Le Talbooth is a fine dining restaurant and Maison Talbooth a country house hotel, while milsoms and Kesgrave Hall are brasseries and the Pier at Harwich a fish restaurant, offering casual dining but with no compromise on quality.

“We provide three things that people need to do every day of their lives,” says Paul Milsom, “they need to eat, drink and sleep, and that’s never going to change. Our challenge is to get them to come out of their houses to do those things and that is one things that has changed massively in the last 25 years since I have been in the business.”

Back then, he says, when he left university and returned to Constable Country and the family business, dining out was still a luxury, a once in a blue moon situation for special occasions and only for the wealthy and certainly not something that everyone was doing all the time.

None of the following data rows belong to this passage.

DFT results

ordered GeSe0.5Te0.5 (Pmc21), 2D sheet, 2 ML by GW (G0W0 from r²SCAN) (remark: doubtful: the cells may differ in a second way, such as a distortion that only some of them made, so their differences needn't come from the stated change) -> calculated band gap 0.9 eV
anti-K2NiF4-type K4OBr2, (100) slab, 5.1 Å thin film by vdW-DF2 -> calculated band gap 0.8 eV
Sr2CoTcO6 (I4/m) by DFT-HSE06 (remark: not the ground state; doubtful) -> calculated band gap 1.0 eV
yttrium bromide (R-3), 2D sheet, 2 ML by HISS -> calculated band gap 5.8 eV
First-principles data

trigonal Al3InN9Sc3Y2 (P31m)
functional: PBEsol
effective mass of electrons: 0.37 m_0

Ga2InAlO6 (Cm)
functional: PBE
effective mass of electrons: 0.23 m_0

Al5In3P3As2Sb3 (Pm)
functional: mBJ
effective mass of electrons: 0.16 m_0

CdZn3O4 (Pm)
functional: revPBE+D3(BJ)
effective mass of electrons: 0.10 m_0

monoclinic GeSe2Sn (P2_1/m), sheet, 1-layer
functional: LDA
effective mass of electrons: 0.22 m_0

monoclinic Bi3SbSe3Te3 (Cm), sheet, 1-layer
functional: r²SCAN+D3(BJ)
effective mass of electrons: 0.12 m_0

monoclinic magnesium zinc oxide (MgZn4O5) (Cm)
functional: PBEsol
effective mass of electrons: 0.18 m_0

Mg2Ge2AsP3 (C2)
functional: LAK
remark: doubtful
effective mass of electrons: 0.70 m_0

Computed values

Within r²SCAN+rVV10//rev-vdW-DF2, CF2C(O)O* on Ir(111) (remark: the same calculation in rev-vdW-DF2 missed its lab check) is found to have a formation energy (gas-phase reference states: H2O, CH4, HF, H2) of 4.01 eV.

Within HSE06, N-decorated O vacancy near the interface of amorphous HfO2 on amorphous In2O3 (in the amorphous HfO2, 5.4 Å away from interface 1) (remark: one site in one model; not checked against measurements) is found to have an E_b(N) at constant q = 0 (vs. free N atom, E_b > 0 means bound) of 5.43 eV.

Within r²SCAN+rVV10, the reaction SiMe3(NMe2) → SiMe3* + NMe2* (with further changes of bonds; SiMe3(NMe2) = (dimethylamino)trimethylsilane) on hydroxylated (-111) surface of monoclinic HfO2 with terminal and bridging OH coverages of 2.3 and 2.3 nm⁻², respectively (A = 1.31 nm² per cell) (remark: other bonds change too) is found to have a bond distance of the new Si-O bond in the final state of 1.63 Å and a bond distance of the new N-Hf bond in the final state of 2.36 Å.

Interstitial N in α-quartz SiO2 (space group P3221) (charge +1) was studied in r2SCAN (remark: such values missed their lab check), where its initial-state chemical shift of the oxygen 1s binding energy, referenced to the perfect host, for the atom with the 3rd highest value among 4 distinct kinds located 3.1 Å from the centre of the defect equals 0.78 eV, its O 1s BE(defective) − BE(pristine), initial state only, single atom, 2nd highest value of 4 kinds of site at 3.1 Å from the defect centre equals 0.84 eV, its mean initial-state O 1s core-level shift (ΔBE) from the perfect lattice for 2 atoms in the shell 3.1 Å from the defect center, highest in value of the shell's 4 environments equals 1.44 eV and its initial-state O 1s core-level shift ΔE_B with respect to the perfect crystal for the atom at 3.3 Å from the defect centre equals 1.37 eV.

[r2SCAN+D3(BJ)] monoclinic PtSnS2Te2 (No. 10), uniaxially strained by -3.6% along [100] (remark: doubtful: the gap is so narrow that the bands may be crossed or inverted): calculated minimum direct band gap = 0.261 eV
[r2SCAN+D3(BJ)-ATM+SOC] monoclinic ordered LaP0.25As0.25Sb0.5 (No. 10) (remark: doubtful: it includes the strain energy of another functional's geometry): heat of formation = -1.66 eV atom⁻¹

DFT results

PBE+D3 predicts that the point defect Te$_{Ga}$ (q = 0) (site 3 of 3) in a sheet of GaTe (36-atom simulation cell) (remark: doubtful) has a calculated widest DOS gap near the Fermi level E$_F$ of 0.364 eV.
PW91 predicts that the point defect Sr$_{Lu}$ in NaLuS$_2$ (space group R$\bar{3}$m, #166) (1/7 substitution) has a calculated widest DOS gap near the Fermi level E$_F$ of 2.417 eV and a calculated HOMO-LUMO energy gap ΔE$_{HL}$ of 0.000 eV.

First-principles data

Within r2SCAN+rVV10, a neutral O vacancy in Ba2AgBiO6 in Fm-3m is found to have a change of the net moment by a vacancy of 0.00 μB.
A neutral Se vacancy in TlGdSe2 in Fd-3m was studied in r2SCAN, where its change of the net moment by a vacancy equals 0.00 μB.
Within r2SCAN+U, a neutral V vacancy in Mg3V2O5 in C2/m is found to have a change of the net moment by a vacancy of 1.21 μB.
A neutral In vacancy (V(In)) in HgIn2Se4 in No. 227 was studied in r2SCAN+rVV10, where its change of the net moment by a vacancy equals 0.00 μB.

Simulation summary

monoclinic As₉LiNa₂ (C2/m, #12); PBEsol (remark: doubtful: a label or description may not fit the structure that was computed); average first-shell bond length around the As site 2.488 Å
monoclinic ordered Ba₀.₅Ca₀.₅As₆ (Pm, #6); r2SCAN; average first-shell bond length around the As site 2.509 Å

Computed values

Crystal	Symmetry	Case	Functional	Remark	Result
N1 Ti1	Fm-3m	in the unit cell of HfN	LDA (VWN)	-	near-Fermi-level density of states (DOS, window half-width ≈ 0.2 eV) 0.542 states/eV per atom; Fermi-surface average of vF 5.808 10⁵ m/s
Bi1 Cu1 Ni3 Sn2	Cm	under uniaxial strain of -2% in the [001] direction	PBEsol	-	near-Fermi-level density of states (DOS, window half-width ≈ 0.2 eV) 0.486 states/eV per atom; energy relative to the unstrained structure 2.008 meV per atom; longitudinal stress in uniaxial tension (+) or compression (−) -2.195 GPa
Pt2Ge	P63/mmc	-	PBE	-	near-Fermi-level density of states (DOS, window half-width ≈ 0.2 eV) 0.521 states/eV per atom
Al2NP	P-4m2	+2.4% biaxial strain in the (110) plane	PBEsol	doubtful	near-Fermi-level density of states (DOS, window half-width ≈ 0.2 eV) 0.112 states/eV per atom
Bi2 Pt1	I4/mmm	-	PBE	-	near-Fermi-level density of states (DOS, window half-width ≈ 0.2 eV) 0.436 states/eV per atom; Fermi-surface average of vF 7.819 10⁵ m/s
Mo1 Pt1 S4	P-3m1	in the unit cell of PtMoSe4	rev-vdW-DF2	doubtful	near-Fermi-level density of states (DOS, window half-width ≈ 0.2 eV) 0.300 states/eV per atom
ordered Hf0.5Zr0.5N	P4/mmm	under uniaxial strain of +1% in the [100] direction	PBEsol	-	near-Fermi-level density of states (DOS, window half-width ≈ 0.2 eV) 0.306 states/eV per atom; Fermi-surface average of vF 10.14 10⁵ m/s; energy relative to the unstrained structure 1.232 meV per atom; longitudinal stress in uniaxial tension (+) or compression (−) 3.493 GPa
O6 Pb2 Ru1 Ta1	P4/mmm	under uniaxial strain of -1% in the [001] direction	PBEsol	-	near-Fermi-level density of states (DOS, window half-width ≈ 0.2 eV) 0.322 states/eV per atom; spin polarization near the Fermi level -36.38 %; largest local magnetic moment (spin contribution) 0.695 μ_B; energy relative to the unstrained structure 1.454 meV per atom; longitudinal stress in uniaxial tension (+) or compression (−) -3.455 GPa
PtCoNiSi6	Imm2	-	LDA	-	near-Fermi-level density of states (DOS, window half-width ≈ 0.2 eV) 0.172 states/eV per atom
BaLu2Ta	P-6m2	-	rSCAN	-	near-Fermi-level density of states (DOS, window half-width ≈ 0.2 eV) 1.219 states/eV per atom; Fermi-surface average of vF 2.894 10⁵ m/s
As1 W1	I41md	-	MS2	-	near-Fermi-level density of states (DOS, window half-width ≈ 0.2 eV) 0.616 states/eV per atom; Fermi-surface average of vF 4.195 10⁵ m/s
Lu8 Te1	P-62m	under uniaxial strain of -3% in the [11-20] direction	r2SCAN	-	near-Fermi-level density of states (DOS, window half-width ≈ 0.2 eV) 0.837 states/eV per atom; energy relative to the unstrained structure 7.289 meV per atom; longitudinal stress in uniaxial tension (+) or compression (−) -2.769 GPa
Q: What does SevenNet-l3i5 (machine-learned potential) give for Pb2STe in R3m (+1% (0001) biaxial strain)?
A: The volume per atom is 31.3 Å3/atom.

Q: What does r²SCAN give for ZrWCr4 in Pmma (remark: doubtful: it includes the strain energy of another functional's geometry)?
A: The enthalpy of formation is 0.24 eV atom⁻¹.

Task: estimate the SevenNet-l3i5 (machine-learned potential) result for FeNi2Co9N3 in P-3m1.
Answer: volume per atom 10.3 Å3/atom

Q: What does GGA-PBEsol give for LiYbTe2 in R-3m?
A: The static k value is 19.9.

“All that has changed; the breadth of the restaurant sector and the availability of food at different pricing points and so forth and the fact that people like to go out has made the industry, in a sense, a lot more recession proof.”

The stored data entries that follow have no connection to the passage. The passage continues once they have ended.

First-principles data

formula, system, theory, remark, peak cross-section of the O K-edge absorption (1st of 2 peaks) [Mb], peak cross-section of the O K-edge absorption (2nd of 2 peaks) [Mb]
amorphous indium gallium zinc oxide with an atomic ratio of In:Ga:Zn = 2:1:1, "O atom (neighbours Zn at 1.96 Å (which has 4 O), In at 2.10 Å (6 O), In at 2.12 Å (5 O), In at 2.30 Å (6 O)), defect-free, quenched sample 4, 1 eV broadening, energy scale calibrated to ZnO's measured peak", LAK with a full core hole on r2SCAN geometries, not checked against measurements; a learned potential made the glass, 0.95, 0.84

First-principles data

| compound | symmetry | system | functional | remark | result | measured |
|---|---|---|---|---|---|---|
| Pd2AsTe(100) surface | P21/c | slab thickness = 8.1 Å | HSE06 | - | calculated energy gap 0.00 eV | - |
| B4PAs2Sb | Pmm2 | neutral antisite As on the Sb sublattice (AsSb), 32-atom supercell, referenced to the pure elements | vdW-DF-cx | doubtful: it includes the strain energy of another functional's geometry | defect formation energy -1.13 eV | - |
| Ag3Ni5 | Cmmm | - | PBEsol | - | total magnetic moment per atom 0.25 μB per atom | - |
| Cs2SnBr4I2 | I4/mmm | (100) surface, 11.9 Å film | HISS | - | E_vac − E_CBM 4.84 eV | - |
| BSe | Fmm2 | 2D sheet, 1L nanosheet | HISS | - | calculated lowest direct band-gap energy E_dir 4.791 eV; m_h* (harmonic average over directions) 0.207 m₀ | - |
| GeS2 | I-42d | Cd substituting for Ge (CdGe), on 1 of 10 sublattice sites | N12 | - | total spin moment m_s of the cell 1.951 μ_B; largest on-site spin moment 0.207 μ_B | - |
| ZrAuAl2 | P4/mmm | Zn substituting for Al, 1 in 16 | WC | doubtful: it includes the strain energy of another functional's geometry | substitutional energy 0.43 eV | - |
| NiPdHf2Si4 | Pm | - | OFR2 | - | D(E) averaged from about 0.4 eV below to about 0.4 eV above E_F 0.474 states/eV per atom | - |
| Sc4RuAg3 | P4/mmm | (110) surface, 9.2 Å film | PBEsol | - | specific surface energy 1.42 J m-2 | - |
| Hf4NbC5 | R-3m | - | HSE06 | - | D(E) averaged from about 0.4 eV below to about 0.4 eV above E_F 0.161 states/eV per atom | - |
| Bi2RuO6 | C2/m | Se substituting for Bi (SeBi) (8-fold site), on 1 of 8 sublattice sites | PBEsol | - | substitutional energy 2.16 eV | - |
| LaMg8Ca3 | R3m | - | HISS | - | D(E) averaged from about 0.4 eV below to about 0.4 eV above E_F 0.576 states/eV per atom | - |
| cubic TaKO3 | - | Cs substituting for K (CsK), dopant: Cs, 14.3% | r2SCAN | - | calculated widest gap in the density of states around E_F 2.532 eV; calculated ε(lowest unoccupied) − ε(highest occupied) 2.532 eV | undoped TaKO3 (Pm-3m): band gap = 3.5 eV (powder, diffuse reflectance) |
| TaTi2Hf3N6(010) surface | C2/m | slab thickness = 9.3 Å | HISS | - | D(E) averaged from about 0.2 eV below to about 0.2 eV above E_F 0.278 states/eV per atom | - |
| Co6BSn2(111) surface | Fm-3m | slab thickness = 12.9 Å | HSE06 | doubtful: it includes the strain energy of another functional's geometry | specific surface energy -1.10 J m-2 | - |
| BaSr2Au6 | P6/mmm | - | PET-OMat-S (machine-learned potential) | - | heat of formation -0.74 eV per atom | - |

Simulation summary

Compound, Space group, Case, Theory, Result
BaSrZr2O6, Amm2, "+2% biaxial strain in the (100) plane, other dimensions held", SevenNet-0+D3(BJ) (machine-learned potential), strain energy Es 12.61 meV/atom; avg. in-plane stress (+ = tension) 6.307 GPa
SSe2TeZn4, R3m, -, HSE06, computed lowest direct bandgap 1.393 eV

Computed values

compound & space group & method & energy above competing phases [meV/atom] & states at Fermi level [per eV per atom] \\
\hline
MnFeGe & P-62m & r2SCAN meta-GGA & 31 & 0.61 \\
Heusler ScPd2Sn & Fm-3m & r2SCAN meta-GGA & -36 & 0.42 \\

First-principles data

CsSc2CAs (P4mm) was studied in PET-OMAD-S (machine-learned potential), where its atomic volume equals 28.4 Å³/atom. SnGeSeS (Pm) was studied in rVV10, where its electron band mass equals 0.31 m0. Within PBEsol, monoclinic AgCuNiSn (Pm, no. 6) ((4,4) superlattice) is found to have a mean bond length at the Cu site for 12-fold coordination of 2.773 Å and a mean bond length at the Ni site for 12-fold coordination of 2.733 Å. tetragonal ZrNbCN (P4mm, no. 99) ((4,4) superlattice) was studied in r2SCAN, where its density of states within about 0.4 eV of the Fermi energy equals 0.340 states/eV per atom.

Simulation summary

Q: What does r2SCAN give for Y2Ni2Rh5Zn (space group P4/mbm)?
A: The absorptive part of the interband relative permittivity at 0.5 eV is 120, the absorptive part of the interband relative permittivity at 0.75 eV is 80, the absorptive part of the interband relative permittivity at 1 eV is 60, the absorptive part of the interband relative permittivity at 1.25 eV is 46, the absorptive part of the interband relative permittivity at 1.5 eV is 34 and the absorptive part of the interband relative permittivity at 2 eV is 21.

Q: What does r2SCAN give for VMn2Zn (space group P4/mmm)?
A: The Re ε_r at 633 nm wavelength is 14 and the absorptive part ε_2 of the complex permittivity for 633 nm light is 20.

Q: What does r2SCAN give for WRh3Zn2 (space group P4/mmm)?
A: The reflectance (λ = 450 nm) is 54 %, the reflectance (λ = 550 nm) is 61 %, the reflectance (λ = 633 nm) is 60 % and the reflectance (λ = 650 nm) is 60 %.

Task: estimate the r2SCAN+rVV10 result for C18H16Cl4N2O2 (space group P-1).
Answer: volume 10.4 Å³/atom
As measured, C18H16Cl4N2O2 (P-1) has a volume of 11.04 Å³/atom (273 K, diffraction).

{"compound": "L12 LaSn3", "space_group": "Pm-3m", "method": "r2SCAN", "plasma energy [eV]": 7.2, "root mean square Fermi speed [×10⁶ m/s]": 0.92, "states of both spins at Fermi level [per eV per atom]": 0.65, "electron phonon coupling lambda": 1.11, "transport electron phonon coupling": 1.18, "phonon energy below which half of the transport coupling lies [meV]": 7.0, "observed": "electron–phonon coupling constant 0.8 (by McMillan's formula, experimental value quoted from Toxen et al.)"}
{"compound": "rhombohedral cesium chlorate (CsClO3)", "space_group": "R3m, no. 160", "method": "r2SCAN", "rms displacement along one axis at 298 K (Cs) [Å]": 0.157, "rms displacement along one axis at 298 K (Cl) [Å]": 0.144, "rms displacement along one axis at 298 K (O) [Å]": 0.179}
{"compound": "arsenopyrite-type FeAsTe", "system": "600 K", "method": "r2SCAN", "cubic forces at classical thermal displacements percent of harmonic": 16, "four phonon percent of heat carrying phonons scattering": 4, "tunnelling percent of conductivity": 2}
{"compound": "cubic Sc11Ru4", "space_group": "Fm-3m, no. 225", "method": "r2SCAN", "vibrational free energy (50 K) [meV/atom]": 30, "vibrational free energy (100 K) [meV/atom]": 27, "vibrational free energy (200 K) [meV/atom]": 7, "vibrational free energy (298 K) [meV/atom]": -23, "vibrational free energy (600 K) [meV/atom]": -157, "vibrational free energy (1000 K) [meV/atom]": -396}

What has also changed is the average age of his customers. While back in the 80s and 90s, most diners at Le Talbooth were 50 plus, today, thanks to the brasserie restaurants, the clientele are much younger, often starting in their 20s. Indeed, people who first experienced milsoms as children with their parents are now returning as diners in their own right, which Paul loves.

“That is a great thing to see,” he says.

This fascinating story starts just after the war when Paul’s father, the late Gerald Milsom and his parents took over Le Talbooth, then a modest tearoom. Despite post-war rationing and a less than mobile population, the family aimed to have the best tearoom. The decision was made to employ a chef and the family moved into lunches and dinners and so Le Talbooth evolved into a restaurant, eventually ditching afternoon tea altogether, allowing the team a couple of hours off from their busy schedule each afternoon. (The irony that afternoon tea is back in fashion and on the menu at Kesgrave Hall and Maison Talbooth is not lost on Paul, who says his Dad would be ‘up there smiling’ at the idea.)

It was in 1969 that Gerald bought a country house that was to become Maison Talbooth, a hotel a few hundred yards from Le Talbooth offering luxury accommodation, quite ahead of its time.

“People thought he was mad to buy it and it made the headlines at the time,” said Paul. “You take it for granted now but in those days the concept of every bedroom having it’s own private bathroom was completely new. But these weren’t just bathrooms, they were

huge bathrooms with perhaps a round bath and taps shaped like swans, it was quite unbelievable.

“And for every bedroom to have a television – albeit a black and white one – was groundbreaking.

“From the start it was at the top end of the luxury market and we have always worked to keep up those standards which is one of the reasons we spent so much money on it five years ago (when it was closed for six month for renovation and the addition of a swimming pool and spa) to make sure it stays at that top end.”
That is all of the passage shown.